Below, the passage about Dell is followed by several items. List every credit rating agency named in the passage.

--- PASSAGE Enclosed Below ---

By going private, Dell could draw up a new playbook less contingent on satisfying shareholders. It can take steps to invest in the future, and emerge as a stronger company less reliant on PCs and able to claim a bigger slice of the technology industry’s profits. A closely held Dell would also save an estimated $556 million a year in dividend payments. It could use that money for severance payments and restructuring costs.

2. Debt costs

Without access to public-market capital, buying upstart firms with compelling technology becomes harder. Financing debt will also skim an estimated $1.2 billion a year, according to data compiled by Bloomberg. Dell’s debt burden could increase if interest rates rise.

Lower credit ratings would also push financing costs higher. Moody’s Investors Service lowered Dell’s senior unsecured rating  to Baa1 from A2, and Fitch Ratings cut Dell’s long-term default rating to double-B-plus from single-A. Standard & Poors put Dell’s single-A-minus rating on negative watch.

One of the people likely to play a key role in reshaping Dell is Marius Haas, recruited in August after Michael Dell pressed him to join. Haas is trying to inject Dell with more urgency to pair storage and networking gear with the growing server business. Selling 2 percent more of high-margin gear with servers would add $1.2 billion in annual sales, said Haas. He said he’s been negotiating with Hurd, now Oracle Corporation (NASDAQ:ORCL)‘s co-president, to sell more Oracle database sales that run on Dell machines. About 60 percent of Oracle currently runs on Hewlett-Packard servers.

3. Selling servers

The enterprise efforts have paid off so far, with Dell emerging as one of the world’s biggest makers of servers used to run websites, process financial transactions and analyze business data. During the third quarter, Dell sold about 565,000 mainstream Intel-based servers, according to Gartner – just 65,000 less than market leader Hewlett-Packard.

Dell is poised to be No. 1 this year in the server market, its CEO said at a customer conference in December, giving the company a broad platform to pitch customers on its storage and networking products. Gaining a larger share in enterprise computing won’t be easy. A sizable portion of the server market has evaporated in recent years as huge volume customers, such as Google and Facebook Inc (NASDAQ:FB), buy directly from no-name manufacturers. While putting more emphasis on data centers, Dell will need to grapple with what to do with PCs, an ailing division that accounts for about half of sales. Within the PC market, Samsung Electronics, Lenovo Group and Asustek Computer are challenging Dell at the lower end of its business, while demand for Apple Inc. (NASDAQ:AAPL)‘s iPads and higher-end Macs remains buoyant.

“I’d shut it down and give the money back to the shareholders,” Michael Dell infamously said in 1997, when asked what he’d do in Steve Jobs’ shoes as he returned to Apple, at that time on the brink of collapse. Michael Dell’s public relations representatives have sniffily insisted this week that his 1997 verdict on Apple is “not relevant” to the buyout. Technology commentators have widely begged to differ, but Mr. Dell, like Mr. Jobs before him, will have to work very hard to save the computing pioneer he built from scratch!

--- End of Enclosed PASSAGE ---
--- GIVEN INFORMATION Enclosed Below ---

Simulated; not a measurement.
{"formula": "C16H26Cu2N4O12", "space_group": "P-1", "property": "effective masses", "method": {"name": "r²SCAN+rVV10 without spin–orbit coupling or phonons, as the bare bands' conductivity masses, averaged over each edge's carriers at 300 K", "program": "The DFT code and BoltzTraP2 26.3.1", "known_error": "We have no test on magnets or on bands as narrow as its electrons' and holes', whose masses depend strongly on the functional, and whose real carriers often hop as small polarons."}, "notes": ["A carrier's mass is the harmonic mean over directions.", "The distance to the next band is the least at one k-point, among the states within 0.1 eV of the edge.", "The moments are held in their order, which a real crystal may have lost at 300 K. Another order, even of nearly the same energy, can halve or double a heavy mass.", "Values are capped at 50 mₑ. A heavier mass is only rough, and the interpolation's noise can make it far too light.", "Coordinates of k are in the reciprocal axes of the conventional cell.", "The remaining notes are on the crystal's structure and ground state.", "r²SCAN binds monovalent Cu in oxides too weakly against divalent Cu and the metal, by about 0.1 eV for each Cu atom in our test against measurement. So it makes Cu₂O unstable against CuO and Cu, though the real one is stable.", "Without a U, the gap in r²SCAN+rVV10 of a compound with moments on an open d shell can be several times too narrow.", "r²SCAN+rVV10 can choose the wrong magnetic order, or give one to a crystal that really has none."], "caution": "Some of these results are doubtful; see the notes after them.", "values": {"electron_mass_mₑ": "over 50", "electron_masses_by_direction_mₑ": {"at 8° from a": "over 50", "at 12° from the normal to the ac plane": "over 50", "normal to the ab plane": "over 50"}, "electron_density_of_states_mass_mₑ": 21, "effective_density_of_conduction_states_at_300_K_per_cm3": 2.3e+21, "conduction_bottom_at": "zone-boundary point k = (0.5, 0.5, 0.5)", "distance_to_the_next_conduction_band_of_its_spin_eV": 0.45, "hole_mass_mₑ": "over 50", "hole_masses_by_direction_mₑ": {"at 4° from [101]": 34, "at 14° from the normal to the ac plane": "over 50", "at 27° from [10−1]": "over 50"}, "hole_density_of_states_mass_mₑ": 18, "effective_density_of_valence_states_at_300_K_per_cm3": 2e+21, "valence_top_at": "zone-boundary point k = (0.5, 0.5, 0)", "distance_to_the_next_valence_band_of_its_spin_eV": 0.58}, "structure": {"cell": {"a": 7.106, "b": 7.856, "c": 10.83, "alpha": 77.81, "beta": 81.44, "gamma": 64.7}, "sites": [["N", "2i", 0.1314, 0.0824, 0.3478], ["N", "2i", 0.2423, 1.0107, 0.2463], ["H", "2i", 0.0141, 0.5811, 0.8502], ["H", "2i", 0.0254, 0.505, 0.7036], ["H", "2i", 0.1273, 0.1414, 0.5211], ["H", "2i", 0.1762, 0.6547, 0.3335], ["H", "2i", 0.253, 0.4298, 0.7861], ["H", "2i", 0.2551, 0.7346, 0.6711], ["H", "2i", 0.2895, 0.6613, 0.5422], ["H", "2i", 0.271, 0.1346, 0.6706], ["H", "2i", 0.3214, 0.3871, 0.071], ["H", "2i", 0.3763, 0.4934, 0.3935], ["H", "2i", 0.4017, 0.3192, 0.2295], ["H", "2i", 0.4525, 0.5024, 0.1284], ["H", "2i", 0.4751, 0.1161, 0.8462], ["Cu", "2i", 0.0829, 1.0101, 0.0927], ["C", "2i", 0.052, 0.2932, 0.8708], ["C", "2i", 0.0863, 0.463, 0.7968], ["C", "2i", 0.2305, 0.0788, 0.4432], ["C", "2i", 0.3511, 0.775, 0.9125], ["C", "2i", 0.4493, 0.9358, 0.2412], ["C", "2i", 0.4489, 1.0011, 0.4455], ["C", "2i", 0.4414, 0.3672, 0.1312], ["C", "2i", 0.4395, 0.0731, 0.6608], ["O", "2i", 0.0327, 0.7831, 0.1828], ["O", "2i", 0.1122, 0.2339, 0.9818], ["O", "2i", 0.1976, 0.8223, 0.847], ["O", "2i", 0.2332, 0.5825, 0.4138], ["O", "2i", 0.3423, 0.8372, 0.0127], ["O", "2i", 0.3613, 0.6736, 0.6082]], "relaxed_in": "r²SCAN+rVV10", "starting_structure": "a measured one from the Crystallography Open Database"}, "ground_state": {"method": "r²SCAN+rVV10", "program": "dft", "energy_above_hull_meV_per_atom": 198, "magnetic_order": "antiferromagnetic"}, "notes_on_the_results": {"notes": ["The conduction band comes within 0.02 eV of its bottom at the zone-boundary point k = (0.5, 0.5, 0) too.", "Electrons, whose edge lies at the zone-boundary point k = (0.5, 0.5, 0.5): 80 mₑ at 8° from a, 280 at 12° from the normal to the ac plane and 3600 normal to the ab plane, with a harmonic mean of 180. Their band comes within 0.02 eV of that edge at the zone-boundary point k = (0.5, 0.5, 0), where the gap counts as direct. Their density-of-states mass, with all bands and valleys, is 20.6 mₑ. At the edge's own wavevector, the next band of its spin lies 0.46 eV higher. Among the states within 0.1 eV of the edge, that vertical distance falls to about 0.45 eV.", "Holes, whose edge lies at the zone-boundary point k = (0.5, 0.5, 0): 33.6 mₑ at 4° from [101], 250 at 14° from the normal to the ac plane and 2400 at 27° from [10−1], with a harmonic mean of 88. Their density-of-states mass, with all bands and valleys, is 18.5 mₑ. At the edge's own wavevector, the next band of its spin lies 0.66 eV lower. Among the states within 0.1 eV of the edge, that vertical distance falls to about 0.58 eV.", "The gap of these bands, 1.30 eV, is well under HSE06's, 3.58, but HSE06 can overstate the gaps of such compounds, so either may be the nearer.", "The remaining notes are on the crystal's structure and ground state.", "Its volume ends 8% smaller than in the measured structure from which it began. The calculation leaves out thermal and zero-point expansion."]}, "run_times": {"this_property": ["r²SCAN+rVV10 single point with band energies, 5 runs (60 atoms, 90 k-points, spin-polarised): from 87 s (bands at 1 k-point) to 9.1 min (bands at 320 k-points) on 16 vCPUs (AMD EPYC), summing to 20 min.", "BoltzTraP2, band interpolation and Boltzmann transport (60 atoms, 6 bands, 62 irreducible k-points): 3 s on 4 vCPUs (AMD EPYC).", "Together these used 5.4 vCPU-hours."]}}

--- End of Enclosed GIVEN INFORMATION ---

EXERCISE OUTPUT
Moody's Investors Service, Fitch Ratings, Standard & Poors